◆ **Exercise objective**:
Using the post about moving across a state line and its replies, answer these questions.
1. How far from XH does Jademom07 plan to move?
2. At what time and on what date did Jademom07 ask the question?
3. Which two ways of contacting him does daisyb mention?

◆ **Text block**:

I am planning on moving 20 minutes away from XH but it will cross state line. I have sole custody and we have shared visitation. I cannot get him to sit down to talk without DD present.
I feel that this is adult talk and she does not need to hear it. He says that he doesn't know when he will have time. He doesn't know that moving is what the talk will be about but I am sure that he realizes that it's coming. He asked me when we got divorced, how long it would be before I moved.
Do I call him and talk over the phone, do I just talk with DD present, or do I just go to court?
I would hope that he doesn't fight it since 1. it would cost me money, 2. He can see her anytime regardless of what the papers state, 3. He is paying less than what the state dictates for support and I could take him back for more money, 4. we have a great parenting relationship.
I think he is just trying to 'have power' over me and be in control.

 
Jademom07

Asked by Jademom07 at 11:59 AM on Oct. 22, 2010 in Relationships

Level 34 (64,323 Credits)
This question is closed.
Answers (8)
  • I sounds like either he wants to not face that you are moving or as you said trying to make it hard on you. I would still spend the time and go to court. It might come back and bite you in the butt later if you don't. I know it is only 20 minutes away but since it is in a different state they may have different laws than the one you are in now. Hope it all works out for you GL!
    momofangels5

    Answer by momofangels5 at 12:51 PM on Oct. 22, 2010

  • I understand not wanting to talk in front of the kid...can you just meet at a park or a playspace somewhere? the phone will have to work if you can't meet somewhere.
    wheresthewayout

    Answer by wheresthewayout at 12:03 PM on Oct. 22, 2010

  • Well, I'd go ahead and approach it with him, or send him a letter in writing. You should go to court and get legal permission, or he may come after you later, and you could be in trouble. My ex gave me trouble and I moved within the state. It doesn't matter if you say that he can see his child anytime, regardless of what court papers say, he may need confirmation of that depending on your relationship.

    Either way, I'd bring it up, and get legal permission. Good Luck!!
    ohwrite

    Answer by ohwrite at 12:05 PM on Oct. 22, 2010

  • I would just call or e-mail him; moving just 20 minutes away really isn't that big of a deal- He should be fine with it-
    daisyb

    Answer by daisyb at 12:08 PM on Oct. 22, 2010

  • 20 mins is not that far away and I would suggest if he doesnt want to talk to you about it in person then send an email explaining the situation. Also you can not move without the permission of the court anyways because it is crossing state lines.
    4_28_bbboy

    Answer by 4_28_bbboy at 12:39 PM on Oct. 22, 2010

  • I'd just talk to him over the phone....

◆ **Information provided**:
ML-r2SCAN+rVV10 predicts that ZnAlOx glass (Zn:Al = 64:36) (remark: a learned potential made the glass) has a formation energy per atom of -2.23 eV atom⁻¹.
ML-r2SCAN+rVV10 predicts that Ga–In–Se glass (14 at.% Ga, 10 at.% In and 76 at.% Se) (remark: a learned potential made the glass) has a formation energy per atom of -0.30 eV atom⁻¹.
ML-r2SCAN+rVV10 gives Hf-Zr-Ba-O-N glass (cation ratio Hf:Zr:Ba = 48:41:11, N/(N+O) = 0.5) (remark: a learned potential made the glass) a formation energy per atom of -2.63 eV atom⁻¹.
ML-r2SCAN+rVV10 predicts that Hf-Ca-O-N glass (cation ratio Hf:Ca = 88:12, N/(N+O) = 0.5) (remark: a learned potential made the glass) has a formation energy per atom of -2.67 eV atom⁻¹.
ML-DFT (r2SCAN) gives glassy Ni–Zr–Ta (52 at.% Ni, 28 at.% Zr and 20 at.% Ta) (remark: a learned potential made the glass) a formation energy per atom of -0.21 eV atom⁻¹.
ML-r2SCAN+rVV10 predicts that hafnium strontium oxide glass (Sr/(Hf+Sr) = 0.23) (remark: a learned potential made the glass) has a formation energy per atom of -3.68 eV atom⁻¹.
ML-r2SCAN+rVV10 gives Ga–In–Ge–Te glass (19 at.% Ga, 6 at.% In, 46 at.% Ge and 29 at.% Te) (remark: a learned potential made the glass) a formation energy per atom of -0.02 eV atom⁻¹.
ML-r2SCAN+rVV10 gives Si–Sb–Te glass (15 at.% Si, 28 at.% Sb and 57 at.% Te) (remark: a learned potential made the glass) a formation energy per atom of 0.03 eV atom⁻¹.
ML-r2SCAN+rVV10 predicts that InGaHfOx glass (In:Ga:Hf = 54:36:10) (remark: a learned potential made the glass) has a formation energy per atom of -2.08 eV atom⁻¹.
ML-r2SCAN+rVV10 gives SiN glass (atomic ratio Si:N = 85:15, 2.189 g/cc) (remark: a learned potential made the glass) a formation energy per atom of 0.03 eV atom⁻¹.
ML-r2SCAN+rVV10 predicts that SiZrCaOx glass (Si:Zr:Ca = 70:25:5) (remark: a learned potential made the glass) has a formation energy per atom of -3.14 eV atom⁻¹.
ML-r2SCAN+rVV10 predicts that In–Ge–Sb–Te glass (10 at.% In, 34 at.% Ge, 17 at.% Sb and 39 at.% Te) (remark: a learned potential made the glass) has a formation energy per atom of 0.02 eV atom⁻¹.
ML-r2SCAN+rVV10 predicts that SiCN glass (atomic ratio Si:C:N = 57:14:29, 2.512 g/cc) (remark: a learned potential made the glass) has a formation energy per atom of -0.33 eV atom⁻¹.
ML-r2SCAN+rVV10 predicts that MgSiAlOx glass (Mg:Si:Al = 62:22:16) (remark: a learned potential made the glass) has a formation energy per atom of -3.02 eV atom⁻¹.
ML-r2SCAN+rVV10 gives InSrSiOx glass (In:Sr:Si = 61:23:16) (remark: a learned potential made the glass) a formation energy per atom of -2.30 eV atom⁻¹.
ML-r2SCAN+rVV10 gives Ti–Ba–S glass (57 at.% Ti, 10 at.% Ba and 33 at.% S) (remark: a learned potential made the glass) a formation energy per atom of -0.99 eV atom⁻¹.
ML-DFT (r2SCAN) gives Cu–Mg–Ge–N glass (33 at.% Cu, 22 at.% Mg, 31 at.% Ge and 14 at.% N) (remark: a learned potential made the glass) a formation energy per atom of -0.08 eV atom⁻¹.
ML-r2SCAN+rVV10 gives Si₀.₃₂₉C₀.₅₀₆N₀.₁₆₅:H glass (15 at.% H, 2.897 g/cc) (remark: a learned potential made the glass) a formation energy per atom of -0.02 eV atom⁻¹.
ML-r2SCAN+rVV10 gives Zr-Al-Hf-O-N glass (cation ratio Zr:Al:Hf = 64:25:11, N/(N+O) = 0.5) (remark: a learned potential made the glass) a formation energy per atom of -2.53 eV atom⁻¹.
ML-DFT (r2SCAN) gives Co–B–P glass (51 at.% Co, 13 at.% B and 36 at.% P) (remark: a learned potential made the glass) a formation energy per atom of -0.21 eV atom⁻¹.
ML-r2SCAN+rVV10 gives ZnSiGaOx glass (Zn:Si:Ga = 58:29:13) (remark: a learned potential made the glass) a formation energy per atom of -2.14 eV atom⁻¹.
ML-DFT (r2SCAN) predicts that amorphous Fe63P20Co17 (remark: a learned potential made the glass) has a formation energy per atom of -0.12 eV atom⁻¹.
ML-r2SCAN+rVV10 predicts that Ge–P–Te glass (44 at.% Ge, 36 at.% P and 20 at.% Te) (remark: a learned potential made the glass) has a formation energy per atom of 0.12 eV atom⁻¹.
ML-DFT (r2SCAN) predicts that glassy Co–Fe–Ta (59 at.% Co, 24 at.% Fe and 17 at.% Ta) (remark: a learned potential made the glass) has a formation energy per atom of 0.06 eV atom⁻¹.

◆ **Answer to this problem**:
1. 20 minutes away.
2. At 11:59 AM on Oct. 22, 2010.
3. Calling or e-mailing him.